==== Source passage ====

I’ve crossed the midline of fifty-something. A diligent reader of this blog will learn that my choice to not live the life I thought my Dad wanted for me has come out well but the road here has been tough. I’ve learned and experienced things that are hard to translate for SumYung HotTea. It’s as if I’ve made it to the top of Mt. Olympus to walk among the gods. There are some things I’ve become that are hard to explain to the yungins. You kiddies just don’t get some of what I say. I ain’t mad, though. I don’t imagine I’m one of the rare ones who could catch SumYung HotTea and have it work out the way I wanted. She has shallow roots and short wings. She hasn’t been where I’ve been or been beaten down like I have. She hasn’t risen from the dark places I’ve been.
I wouldn’t want that for her. Part of SumYung HotTea’s charm is her naivete. I am the sum of my story, of what I’ve lived in my fifty-something years. It is what will keep me from SumYung HotTea’s bed. It’s worth it, though. *She*, the next girlfriend, needs to be old enough, road-worn enough, that some of my hard times do not trigger a starry-eyed fan-girl admiration of me. Dr. Laura famously said this, that love is not enough. The initial heat of a relationship is great. That nervousness, disruption to a previously calm life, is thrilling. Life, though, includes hungover Sunday mornings with unwashed dishes and stinky laundry. It includes regrets. There are hours where she is riding you about one thing or another. There is so much more to a relationship than dating and bumped uglies.
You need that experience, that willingness to stick it through, for the mornings when it’s that Sunday–the one where your head is killing you, you are about to puke (again), the honey-do list is way long, church . . . CHURCH!? yeah, He’s important so . . . church, her, oy. and you get the needful done. Try to put the ass-spew in the toilet and aim for the bathtub with what is coming out of your mouth. It’ll make the cleanup easier. Just saying. Didn’t happen that way? Yeah. Been there, done that. Sorry. Pinesol. That’s my last word for you. Pinesol. I hate the smell of Pinesol. Too many hours cleaning bathrooms with it. You need it on Sunday mornings like this one.

====

Description of the task —
According to the blog post on age and relationships, what did Dr. Laura famously say?

==== Dataset records ====

compound  space group  case  theory  remark  ΔE_sub [eV]
monoclinic MoO7SeZn2  P21, no. 4  As at the O position (As_O) (site 6 of 7), 1 in 28  r²SCAN+D3(BJ)  doubtful: it includes the strain energy of another functional's geometry  6.02
tetragonal ordered MgIn0.8Ga0.2  P4/mmm, no. 123  Cd at the In position (Cd_In) (site 2 of 2), 1 in 16  DFT-PBEsol  -  0.05
Fe3Te8  R-3  Cr substituting for Fe, 1 in 9  DFT-PBEsol  -  0.27
TiGa2F8  C2/m  Pb substituting for Ga, 1 in 6  DFT-PBEsol  -  1.59
rhombohedral Bi3Se4  R-3m, no. 166  Sn at the Bi position (Sn_Bi) (site 2 of 2), 1 in 12  HSE06+D3(BJ)  -  -0.61
alpha-quartz GeO2  -  Mo at the Ge position (Mo_Ge), 1 in 9  LAK  doubtful: it includes the strain energy of another functional's geometry  0.37
chalcopyrite CuGaTe2  -  Mo at the Ga position (Mo_Ga), 1 in 10  DFT-r2SCAN  -  2.43
Ni2AgIn  P-3m1  Sn substituting for In (6-fold site), 1 in 9  N12  doubtful: it includes the strain energy of another functional's geometry  -0.69
orthorhombic Mg3O8V2  Cmce, no. 64  Se at the O position (Se_O) (site 1 of 3), 1 in 16  LAK  doubtful: it includes the strain energy of another functional's geometry  5.78
monoclinic O7P2Pd2  C2/c, no. 15  Ga at the Pd position (Ga_Pd) (site 2 of 2), 1 in 8  r²SCAN+rVV10  doubtful: it includes the strain energy of another functional's geometry  -2.58
MoCo3Si5  I-4m2  Ir substituting for Co (next to 8 Si), 1 in 12  DFT-HSE06  -  -0.90
rhombohedral InLa3O  R-3m, no. 166  Tl at the In position (Tl_In), 1 in 7  DFT-PBEsol  -  0.17
monoclinic Sn4Sr  C2/c, no. 15  Pb at the Sn position (Pb_Sn) (11-fold site), 1 in 24  DFT-HSE06  -  -0.04
trigonal ordered Rb0.5K0.5AgTe  P-3m1, no. 164  Co at the Ag position (Co_Ag), 1 in 8  DFT-HSE06  doubtful: it includes the strain energy of another functional's geometry  0.38
monoclinic BaCu4P2  C2/m, no. 12  Se at the P position (Se_P), 1 in 10  DFT-r2SCAN  -  -0.36
orthorhombic Mg5Sb  Cmmm, no. 65  Li at the Mg position (Li_Mg) (site 2 of 3), 1 in 30  MACE-MPA-0 (machine-learned potential)  -  -0.37
PdSe2  Pa-3  Hf substituting for Pd, 1 in 8  PET-OMat-S (machine-learned potential)  -  -1.34
cubic Ba2HfMoO6  Fm-3m, no. 225  Cs at the Ba position (Cs_Ba), 1 in 8  DFT-PBEsol  doubtful  2.20
cubic Pt  Fm-3m, no. 225  substitutional Sn (Sn_Pt), 1 in 27  DFT-r2SCAN  doubtful  -1.45
rhombohedral C3Ti2W2  R3m, no. 160  Hf at the Ti position (Hf_Ti) (3-fold site), 1 in 8  PET-OMat-S (machine-learned potential)  -  0.10
ZrPt6Sn  P4/mmm  W substituting for Zr, 1 in 4  vdW-DF3-opt1  doubtful: it includes the strain energy of another functional's geometry  3.94
Rb2NaHgF6  Fm-3m  In substituting for Hg, 1 in 4  DFT-PBEsol  -  -6.00
rhombohedral NiPd3Se6  R3, no. 146  Br at the Se position (Br_Se) (site 1 of 2), 1 in 24  DFT-PBEsol  -  0.10
tetragonal Ag2BGaSe4  I-4, no. 82  Hg at the Ga position (Hg_Ga), 1 in 4  PBEsol+D3(BJ)  doubtful: it includes the strain energy of another functional's geometry  1.60
orthorhombic Ag2Cu3Pt  Pmmm, no. 47  Zn at the Ag position (Zn_Ag), 1 in 12  r²SCAN+D3(BJ)  -  -0.99
cinnabar-type CdTe  P3121  Ni substituting for Cd, 1 in 12  DFT-r2SCAN  -  1.50
tetragonal B2La2N3Ni2Y  I4/mmm, no. 139  S at the N position (S_N) (next to 1 B), 1 in 15  DFT-HSE06  -  0.87
trigonal In2NP  P3m1, no. 156  Si at the In position (Si_In) (site 2 of 6), 1 in 18  r²SCAN+D3(BJ)  doubtful: it includes the strain energy of another functional's geometry  -1.21
orthorhombic C4Si3Ti  Amm2, no. 38  Hf at the Ti position (Hf_Ti), 1 in 6  DFT-r2SCAN  -  0.66
tetragonal CuGaTa4  P4/mcc, no. 124  Nb at the Ta position (Nb_Ta), 1 in 16  SevenNet-0 (machine-learned potential)  -  -0.04
orthorhombic ordered Si0.5Sn0.5  Pmna, no. 53  Al at the Sn position (Al_Sn), 1 in 16  DFT-PBEsol  -  -0.09
Te4O9  R-3  Ag substituting for Te (6-fold site), 1 in 8  r²SCAN+D3(BJ)  -  7.25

====

Answer to the problem —
That love is not enough.